Cedar Canyon Campground sits at 8,100 feet under aspen and Engelmann spruce, in the steep canyon that UT-14 climbs from Cedar City to the Markagunt Plateau. The loop is small and tight, tucked into a side draw off the highway, with the canyon walls rising sharply on both sides. A small creek runs along the edge of the loop. The Cedar Canyon walls — limestone and volcanic bands — rise above and account for most of the local sport climbing.
The Aspen Loop on the Way Up
Cedar Canyon is the campground for people doing the Cedar-to-Brian Head drive in pieces, or basing a Cedar Breaks day-trip without going all the way to the Navajo Lake elevation. It sits roughly halfway up UT-14 between Cedar City and the plateau summit. Lower than Te-ah and Spruces by 1,100 feet, in aspen rather than spruce-fir, with a longer season on both ends — the campground typically opens by late May and stays open into October when the aspen turn.
Smaller Loop, Different Demand
With 19 sites, the campground is small enough that summer weekends fill but the demand pattern is different from the Navajo Lake area. Cedar Canyon books steadily for Shakespeare Festival weekends in Cedar City (June through October), for fall aspen weekends in late September and early October, and for the early shoulder when the higher campgrounds are still closed. Reservations open six months ahead on Recreation.gov; some sites are first-come-first-served.
Climate
The 8,100-foot elevation gives Cedar Canyon a milder summer climate than Cedar City but warmer than the Navajo Lake-area loops. June through August daytime highs run seventy to eighty; nights drop to forty-five to fifty. The canyon is shaded enough that direct sun is limited even at midday. October days can still be warm in the sun and cold in the creek-bottom shade.
Fire restrictions follow Dixie NF posture. The narrow canyon and the volume of fuels make Stage 2 restrictions common in summer — check before lighting anything.
What's at Hand
Cedar Canyon's on-site recreation is the canyon itself. The creek runs through the campground in a small rocky bed; not a fishing creek of consequence but the white noise carries through the loop. Hidden Haven Trail leaves from a pull-out a short drive up the canyon — a short walk into a slot to a small waterfall, family-friendly, year-round when the road is open.
Cedar Canyon is the local sport climbing destination. Bolted lines on the volcanic and limestone bands above the highway run 5.7 to 5.13, mostly south-facing, climbable spring through fall. Mountain Project has the current beta. Trad climbing is limited but exists in a few features. Climbers staying at the campground can be at the base of routes in five minutes.

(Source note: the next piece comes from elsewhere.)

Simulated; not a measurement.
{"formula": "Sr8Bi4OF2", "space_group": "I4/mmm", "property": "relaxed structure and formation energy", "method": {"name": "r²SCAN+rVV10", "program": "our DFT code", "known_error": "On compounds with a large volume per atom in our tests, it missed measured formation enthalpies by 0.06 eV per atom and volumes by 1.7% on average. Its competing phases and elements may have used any of our builds. Put on one zero, their energies agreed within 0.13 meV per atom in nine of ten, but about one magnetic run in fifty ended in another state."}, "notes": ["A learned potential took the relaxation's first steps, and DFT finished it. No distortion of lower symmetry was looked for, except any that an order of spins or orbitals brings, so the crystal may be unstable against one.", "The values with spin–orbit coupling rest on a further run, with no atom moved. All the others leave it out. In our tests on six compounds, our DFT code and VASP differed by 0.01 eV per atom on average in the coupling's effect on the formation energy.", "The hull is built from a list of measured and predicted phases of these elements, in the same method. Most of those were relaxed by a learned potential and then loosely by DFT, which in a few left the potential's cell as it was.", "Without spin–orbit coupling, which lowers free atoms of Tl, Pb, Bi and Po, the cohesive energy is too high.", "A label such as Sr1 counts that element's sites, in the structure's order.", "Our list of phases has no other structure of this formula, so none was compared.", "Without spin–orbit coupling, the gap in r²SCAN+rVV10 of a compound of Pb, Bi or Po can be far wider than the real one, as it is in PbTe and Bi₂Te₃.", "With spin–orbit coupling a gap in r²SCAN+rVV10 is usually too narrow, so it needn't be nearer the real one than the gap without."], "values": {"formation_energy_eV_per_atom": -2.034, "energy_above_hull_meV_per_atom": 18, "cohesive_energy_eV_per_atom": 4.06, "band_gap_eV": 1.24, "gap_is_direct": true, "least_direct_gap_eV": 1.24, "density_g_per_cm3": 5.95, "volume_Å3_per_atom": 29.59, "magnetic_order": "none", "formation_energy_with_spin_orbit_eV_per_atom": -2.015, "band_gap_with_spin_orbit_eV": 0.73, "least_direct_gap_with_spin_orbit_eV": 0.73, "dimensions_of_bonding": 3, "is_polar": false, "nearest_neighbours_Å": {"Sr–O": 2.48, "Sr–F": 2.49, "Sr–Bi": 3.36, "Bi–F": 3.38}, "neighbours": {"Sr1": "2 O at 2.48 Å (180° apart) and 4 Bi at 3.47 Å", "Sr2": "4 F at 2.59 Å, 4 Sr at 3.50 Å and 4 Bi at 3.60 Å", "Sr3": "1 O at 2.98 Å and 5 Bi (1 at 3.45 and 4 at 3.55 Å)", "Sr4": "1 F at 2.49 Å and 5 Bi (1 at 3.36 and 4 at 3.56 Å)", "Bi1": "1 F at 3.38 Å and 9 Sr (1 at 3.45, 4 at 3.56 and 4 at 3.60 Å) [4 more F at 3.96 Å]", "Bi2": "9 Sr (1 at 3.36, 4 at 3.47 and 4 at 3.55 Å)", "O": "6 Sr (4 at 2.48 and 2 at 2.98 Å) [OSr₆ octahedron, uneven bonds]", "F": "5 Sr (1 at 2.49 and 4 at 2.59 Å) and 1 Bi at 3.38 Å [FSr₅ square pyramid]"}, "lowest_mixture_of_other_formulas": [{"formula": "Sr4Bi2O", "space_group": "I4mm", "share_of_atoms": 0.467, "formation_energy_eV_per_atom": -1.739, "structure_is_from": "the Materials Project"}, {"formula": "Sr5Bi3F", "space_group": "I4/mcm", "share_of_atoms": 0.4, "formation_energy_eV_per_atom": -1.673, "structure_is_by_analogy": true}, {"formula": "SrF2", "space_group": "Fm-3m", "share_of_atoms": 0.133, "formation_energy_eV_per_atom": -4.284, "structure_is_from": "the Materials Project"}], "energy_above_that_mixture_meV_per_atom": 18}, "structure": {"cell": {"a": 4.954, "c": 36.17}, "sites": [["Sr", "4c", 0, 0.5, 0], ["Sr", "4d", 0, 0.5, 0.25], ["Sr", "4e", 0, 0, 0.0823], ["Sr", "4e", 0, 0, 0.34], ["Bi", "4e", 0, 0, 0.1778], ["Bi", "4e", 0, 0, 0.4328], ["O", "2a", 0, 0, 0], ["F", "4e", 0, 0, 0.2711]], "relaxed_in": "r²SCAN+rVV10", "before_relaxation": {"source": "a calculated one, made by putting other elements into a structure from the Materials Project or the Crystallography Open Database and relaxing it with the learned potential PET-OMat", "space_group": "I4/mmm", "cell": {"a": 5.023, "c": 36.635}, "sites": [["Sr", "4c", 0, 0.5, 0], ["Sr", "4d", 0, 0.5, 0.25], ["Sr", "4e", 0, 0, 0.0824], ["Sr", "4e", 0, 0, 0.3403], ["Bi", "4e", 0, 0, 0.1774], ["Bi", "4e", 0, 0, 0.4329], ["O", "2a", 0, 0, 0], ["F", "4e", 0, 0, 0.271]]}}, "notes_on_the_results": {"notes": ["Through its 0 to 2 O and 0 to 4 F, each Sr shares edges with 0 to 4 Sr, and corners with 4 to 10 Sr (Sr–O/F–Sr 90 to 180°). That count leaves out Bi.", "The formation energy is relative to fcc Sr (ferromagnetic in r²SCAN+rVV10, unlike the real metal; the moments lower that metal by about 8 meV per Sr atom), rhombohedral Bi, O₂ molecules and F₂ molecules.", "No moments survive from a start with parallel spins.", "The band gap is direct, at the zone-boundary point k = (0, 0, 1). Here k is in the reciprocal axes of the conventional cell."]}, "run_times": {"relaxation_and_ground_state": ["The learned potential PET-MAD, first guess at the structure, which DFT may not use (15 atoms): 17 s on 4 vCPUs (AMD EPYC).", "Our DFT code, r²SCAN+rVV10 single point, 3 runs (15 atoms): from 10 s (25 k-points) to 17 s (81 k-points) on 4 vCPUs (AMD EPYC), summing to 43 s.", "Our DFT code, r²SCAN+rVV10 relaxation (15 atoms, 25 k-points, 5 steps): 17 s on 4 vCPUs (AMD EPYC).", "Our DFT code, r²SCAN+rVV10 single point with band energies (15 atoms, 25 k-points, bands at 31 k-points): 11 s on 16 vCPUs (AMD EPYC).", "Our DFT code, r²SCAN+rVV10 single point with band energies (15 atoms, 25 k-points, bands at 3 k-points): 11 s on 4 vCPUs (AMD EPYC).", "Our DFT code, r²SCAN+rVV10+SOC single point with band energies, 2 runs (15 atoms, 25 k-points): 13 s (bands at 7 k-points) and 17 s (with a search for the band edges over many further k-points) on 16 vCPUs (AMD EPYC).", "Together these used 17 vCPU-minutes."]}}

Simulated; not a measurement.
{"formula": "ZnNi2IrO6", "space_group": "R3", "property": "relaxed structure and formation energy", "method": {"name": "r²SCAN+U (U = 2.4 eV on Ni)", "program": "dft", "known_error": "On oxides and halides with a U in our tests, it missed measured formation enthalpies by 0.03 eV per atom and volumes by 1% on average. Its competing phases and elements may have used any of our builds. Put on one zero, their energies agreed within 0.13 meV per atom in nine of ten, but about one magnetic run in fifty ended in another state."}, "notes": ["A learned potential took the relaxation's first steps, and DFT finished it. No distortion of lower symmetry was looked for, except any that an order of spins or orbitals brings, so the crystal may be unstable against one.", "The values with spin–orbit coupling rest on a further run, with no atom moved and the spins started along c. All the others leave it out.", "The hull is built from a list of measured and predicted phases of these elements, in the same method. Most of those were relaxed by a learned potential and then loosely by DFT, which in a few left the potential's cell as it was.", "The energies of the metals with a U, and of O₂, F₂ and Cl₂, each have a shift that is fitted to measured formation enthalpies.", "A label such as Ni1 counts that element's sites, in the structure's order.", "The formation energy is relative to hcp Zn, Ni's fitted energy, fcc Ir and O₂'s fitted energy.", "Our list of phases has no other structure of this formula, so none was compared.", "The magnetic orders were compared without spin–orbit coupling, which is strong on Ir, and can change which is lowest.", "r²SCAN+U can choose the wrong magnetic order, or give one to a crystal that really has none."], "caution": "Some of these results are doubtful; see the notes after them.", "values": {"formation_energy_eV_per_atom": -1.147, "energy_above_hull_meV_per_atom": 50, "band_gap_eV": 0.3, "gap_is_direct": false, "least_direct_gap_eV": 0.45, "density_g_per_cm3": 7.65, "volume_Å3_per_atom": 10.23, "magnetic_order": "ferrimagnetic", "kind_of_order_is_decided_in_this_method": true, "net_moment_μB_per_formula_unit": 1.0, "formation_energy_with_spin_orbit_eV_per_atom": -1.155, "band_gap_with_spin_orbit_eV": 0.21, "dimensions_of_bonding": 3, "is_polar": true, "nearest_neighbours_Å": {"Ir–O": 1.92, "Zn–O": 1.97, "Ni–O": 2.0}, "neighbours": {"Zn": "6 O (3 at 1.97 and 3 at 2.28 Å) [ZnO₆ octahedron, uneven bonds, angles 76 to 107°]", "Ni1": "6 O (3 at 2.00 and 3 at 2.07 Å) [NiO₆ octahedron, angles 82 to 100°]", "Ni2": "6 O (3 at 2.01 and 3 at 2.09 Å) [NiO₆ octahedron, angles 77 to 102°]", "Ir": "6 O (3 at 1.92 and 3 at 1.98 Å) [IrO₆ octahedron, angles 82 to 98°]", "O1": "1 Ir at 1.92 Å, 2 Ni at 2.01 and 2.07 Å and 1 Zn at 2.28 Å", "O2": "1 Zn at 1.97 Å, 1 Ir at 1.98 Å and 2 Ni at 2.00 and 2.09 Å"}, "shortest_distances_of_other_pairs_Å": {"Ni–Ir": 2.74, "Zn–Ni": 2.89, "Zn–Ir": 3.57, "Ni–Ni": 3.66}, "lowest_mixture_of_other_formulas": [{"formula": "NiIr2O6", "space_group": "P4_2/mnm", "share_of_atoms": 0.45, "formation_energy_eV_per_atom": -1.053, "structure_is_by_analogy": true}, {"formula": "ZnNi2O4", "space_group": "I4_1/a", "share_of_atoms": 0.28, "formation_energy_eV_per_atom": -1.222, "structure_is_from": "the Materials Project"}, {"formula": "Ni7O8", "space_group": "Fm-3m", "share_of_atoms": 0.15, "formation_energy_eV_per_atom": -1.166, "structure_is_from": "our own calculations"}, {"formula": "ZnO", "space_group": "P6_3mc", "share_of_atoms": 0.12, "formation_energy_eV_per_atom": -1.71, "structure_is_from": "the Materials Project"}], "energy_above_that_mixture_meV_per_atom": 50}, "structure": {"cell": {"a": 5.088, "c": 13.686}, "sites": [["Zn", "3a", 0, 0, 0], ["Ni", "3a", 0, 0, 0.211], ["Ni", "3a", 0, 0, 0.7186], ["Ir", "3a", 0, 0, 0.5181], ["O", "9b", 0.0068, 0.3568, 0.7834], ["O", "9b", 0.0413, 0.6736, 0.2787]], "relaxed_in": "r²SCAN+U (U = 2.4 eV on Ni)", "before_relaxation": {"source": "a calculated one from the Alexandria database", "space_group": "R3", "cell": {"a": 5.156, "c": 13.863}, "sites": [["Zn", "3a", 0, 0, 0], ["Ni", "3a", 0, 0, 0.2119], ["Ni", "3a", 0, 0, 0.7197], ["Ir", "3a", 0, 0, 0.5193], ["O", "9b", 0.006, 0.3573, 0.7842], ["O", "9b", 0.0418, 0.6745, 0.2794]]}}, "notes_on_the_results": {"notes": ["Through its 6 O, Zn shares a face with 1 Ni, edges with 3 Ni, and corners with 3 Ni and 6 Ir. Through its 6 O, Ni1 shares a face with 1 Zn, edges with 3 Ir, and corners with 3 Zn and 6 Ni (Ni–O–Ni 128 to 135°). Through its 6 O, Ni2 shares a face with 1 Ir, edges with 3 Zn, and corners with 6 Ni (Ni–O–Ni 128 to 135°) and 3 Ir. Through its 6 O, Ir shares a face with 1 Ni, edges with 3 Ni, and corners with 6 Zn and 3 Ni.", "Occupations of the d shells' natural orbitals, out of 1 for each spin, with U = 2.4 eV on Ni: Ni1, majority 1.00 × 2, 0.99, 0.97 × 2 and minority 1.00 × 3, 0.16 × 2; Ni2, majority 0.99 × 3, 0.96 × 2 and minority 1.00, 0.99 × 2, 0.17 × 2.", "The electrons with a U may settle in several states, and this is the lowest that a search found in this cell.", "The band gap is indirect, from a point near k = (0, 0, 0.22) to the zone-boundary point k = (0.5, 0, 0.5). Both edges of the gap belong to the majority spin. The least direct gap within one spin lies at a point near k = (0, 0, 0.22). Here k is in the reciprocal axes of the conventional cell.", "Spin–orbit coupling changes the gap by at most a third, and on average narrows the direct gaps by under a third of the least one, so the bands are taken not to be inverted by it.", "The crystal has moments on Ir, which has no U, and in our tests on such compounds so narrow a gap in r²SCAN+U was typically a seventh of HSE06's."]}, "run_times": {"relaxation_and_ground_state": ["The learned potential PET-OMat, first guess at the structure, which DFT may not use (10 atoms): 9 s on 4 vCPUs (AMD EPYC).", "r²SCAN+U single point, 8 runs (10 atoms): from 8 s (4×4×4 k-mesh, spin-polarised, light settings) to 18 s (6×6×6 k-mesh, spin-polarised, light settings) on 4 vCPUs, summing to 1.9 min.", "r²SCAN+U single point, 15 runs (spin-polarised): from 10 s (20 atoms, 108 k-points, light settings) to 49 s (20 atoms, 256 k-points) on 16 vCPUs (AMD EPYC), summing to 5.3 min.", "r²SCAN+U search for the lowest filling of the orbitals, 2 runs (10 atoms, 3×3×3 k-mesh, spin-polarised, light settings): 11 s to 2.3 min each on 4 vCPUs (Intel Xeon).", "r²SCAN+U single point (10 atoms, 98 k-points, spin-polarised): 1.8 min on 4 vCPUs (AMD EPYC).", "r²SCAN+U relaxation, 2 runs (spin-polarised, 6 steps): 14 s (10 atoms, 6×6×6 k-mesh) and 39 s (20 atoms, 108 k-points) on 16 vCPUs (AMD EPYC).", "r²SCAN+U single point with band energies, 3 runs (10 atoms, 8×8×8 k-mesh, spin-polarised): from 14 s (bands at 45 k-points) to 23 s (bands at 248 k-points) on 16 vCPUs (AMD EPYC), summing to 51 s.", "r²SCAN+U single point with band energies (10 atoms, 5×5×5 k-mesh, bands at 17 k-points, spin-polarised): 20 s on 4 vCPUs (Intel Xeon).", "r²SCAN+U+SOC single point with band energies, 2 runs (10 atoms, 5×5×5 k-mesh): 15 s (bands at 17 k-points) and 15 s (with a search for the band edges over many further k-points) on 16 vCPUs (AMD EPYC).", "Together these used 2.5 vCPU-hours."]}}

For supplies, Cedar City is fifteen minutes back down UT-14 for full grocery and any gear forgotten. Duck Creek Village is the nearest re-supply uphill, thirty minutes east. Cell signal is poor in the canyon — UT-14 has spotty coverage in the deeper sections.
If Cedar Canyon is full, Duck Creek and the Navajo Lake-area campgrounds are the next options up the highway, USFS dispersed camping along the Cedar Canyon side roads opens up free fallback (standard 14-day rules), and Cedar City has private RV parks at the base of the canyon for a full-service alternative.